Looking at the thicket, I found this difficult, if not impossible to believe. I doubt I could have identified any of them, except by chance. I wasn't going to risk a year's delay in the development of the trial section of the fence by letting him plant randomly.

So, I quizzed him about the next tree, and the next one, until he's almost out of sight a few hundred paces above me. He scores an astonishing 100%.

"I'll be damned," I muttered, as I ran down to check on the other stuff. When I get back, his team has planted all the way to the end of the marks and more. He regarded me and said:

"You know, these would grow much stronger if they were weeded a few times during the wet season."

I can't help but agree. What's more, he says he'll do it. "How many times?" I ask.

"As many as are needed."

As we continued planting up the hill, I asked if he heard about proposing to the tribal assembly that this land be set aside as a watershed reserve, of no cutting and no grazing.
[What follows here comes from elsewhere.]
KNb₀.₅Ta₀.₅O₃/Bi₀.₅Y₀.₅GaO₃ grown on SrSn₀.₂₅Ti₀.₇₅O₃(001) / an ML model of a dielectric-dependent hybrid + spin-orbit coupling (remark: this method failed a lab check) / valence band offset Ev(KTa₀.₅Nb₀.₅O₃) − Ev(Y₀.₅Bi₀.₅GaO₃): -0.92 eV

"Imagine coming here as an old man, when these posts are too thick to encircle with your arms, and remembering planting them as a kid. Imagine, if the reserve is respected that whole time, the difference between the forest on the inside of this fence and the outside. Imagine the difference in the springs."

We both smiled, the enormity of the possible consequences of this simple act of planting trees a comfortable weight settling into us.

Later, on the high ridge, when we'd planted ourselves out of seeds, and I turned to ride, then fly to California, he says:

"How about if I find some more seeds in the next few weeks, and keep planting?"